My underfoot artwork is vital because I am not in the way.

A few nights ago I confessed that the muse possessed me and I stapled a new canvas to the wall. In a fury of gesso madness, I coated the canvas so that it might stretch and ready itself to reveal its secrets. Today I put on a second coat of gesso and also managed to cover myself with more gesso than actually made it onto the canvas. This has always been true of me: it is nearly impossible for me to put paint on anything without getting equal amounts on myself. Roger used to say that I only needed to walk within ten feet of a can of paint in order to wear half of it. Too true! During the process of painting I am never aware of my personal transformation into canvas. It is only after the fact that I discover the spatter pattern on my shirt and pants and shoes. And, today, while following the spatter trail to my feet (no shoes where involved today), my eyes went to the floor! It was glorious.
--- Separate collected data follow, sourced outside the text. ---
DFT results

rock salt Ga0.75Sc0.25N with La on 2.08% of the cation sites, stress-free, one quasi-random Ga35Sc12LaN48 cell / r²SCAN (remark: the same calculation in r2SCAN+rVV10 missed its lab check) / energy relative to the wurtzite phase 539.5 meV per formula unit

Calculated properties

Formula; Space group; Theory; Result
Sc2Ge; P4/nmm; r²SCAN; "average Bader volume of Sc 14.3 Å³; average Bader volume of Ge 33.3 Å³"
YRhGe3; P2/m; r²SCAN; "Ge 4p electron count per atom (filled states) 2.7; DOS-weighted average of E − E_F over occupied Ge 4p states -3.45 eV"
NaAg2AsO4; I-42m; r²SCAN; "energy above the hull (EAH) 32 meV atom⁻¹; cohesive energy 3.73 eV atom⁻¹; mass density 5.21 g/cm3"
SnVI4; C2/m; r2SCAN+U+rVV10 shifted to the HSE06 gap; "computed absorption onset relative to the band gap 0.13 eV; photon energy at which the direct absorption coefficient reaches 10 μm⁻¹ 3.29 eV; direct absorption coefficient at 589 nm 0.00 per μm; ideal solar cell efficiency η (thickness L = 0.5 μm, direct absorption) 8.8 %"
La4Sb2N2Se; C2/m; r2SCAN+rVV10; computed E_gap with SO coupling 0.00 eV
FeCr2TiO6; P1; r2SCAN+U; "pressure derivative of the band gap 0.9 meV/GPa; computed change in band gap per unit volumetric strain -0.19 eV; computed change in the smallest direct energy gap per unit volumetric strain -0.45 eV; volume scaling exponent of the magnetic moment 0.23; bulk modulus 212 GPa"
Sc3NiGe3; C2/m; r²SCAN; "unscreened free-electron (Drude) plasma energy 2.58 eV; lowest bare plasma energy over all polarisations 2.28 eV; energy of the lowest plasmon mode 16.13 eV; solar absorptivity of the opaque material 50 %; luminous transmittance of a 10 nm thick film 30 %; width of the photon-energy range with hyperbolic dispersion 0.00 eV"
Dy2Re3Si5; P4/mnc; r²SCAN; "Dy 5d electron count per atom (filled states) 2.3; DOS-weighted average of E − E_F over occupied Dy 5d states -3.08 eV; Re 5d electron count per atom (filled states) 6.3; DOS-weighted average of E − E_F over occupied Re 5d states -2.85 eV; Si 3p electron count per atom (filled states) 2.7; DOS-weighted average of E − E_F over occupied Si 3p states -4.13 eV"
Gd3Cu2CmO8; P4mm; r2SCAN+U; "magnitude of the Gd spin magnetic moment with spin-orbit coupling 6.82 μ_B; magnitude of the Cu spin magnetic moment with spin-orbit coupling 0.54 μ_B; Cm-site μ_spin magnitude (incl. SO coupling) 6.12 μ_B"
Sc4Cu3Au; Pmmm; r²SCAN; "Sc 3d projected DOS at the Fermi level (states/eV per Sc atom) 0.80; Cu 3d projected DOS at the Fermi level (states/eV per Cu atom) 0.11; Au 5d projected DOS at the Fermi level (states/eV per Au atom) 0.078"
Sc4RuCu2Zn; R-3m; r²SCAN; "ruthenium electric field gradient (V_zz) 1.59 ×10²¹ V/m²; EFG asymmetry (Ru) 0.00; Ru quadrupolar coupling constant C_Q (absolute value) 17.7 MHz; frequency of the uppermost Ru NQR line 5.31 MHz; copper electric field gradient (V_zz) -0.55 ×10²¹ V/m²; EFG asymmetry (Cu) 0.00"
TiNiPtGa; F-43m; r²SCAN; mass density 11.1 g/cm3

Picasso famously said, “Every child is an artist. The problem is how to remain an artist once we grow up.” When we grow up we put down our big brushes, our spontaneity, our spirit of play and pick up our little inner critic, a need to impress others with our little brilliance, and the notion that “artist” is something you do. Adults forget that artistry is essentially curiosity in relationship with a moment. “Artist” is not a role, it is a way of being. What happens when you smear the paint simple to feel the smear, tear the paper for the sound, use vibrant orange to paint the broccoli tree against a purple streak that might be an indication of sky – or deep joy made manifest with the swipe of a brush. Every child knows that joy is purple today and another color tomorrow.

My underfoot artwork, now showing on the studio floor gallery, is the work of the inner child, the real artist. All of the critics say his work is vibrant, free, and alive. The artist is not concerned with the critics’ interpretation because he was distracted by the sun, left his brush unattended on the table, and went outside to swing. All the world is his studio and swinging is, after all, real work of the serious artist.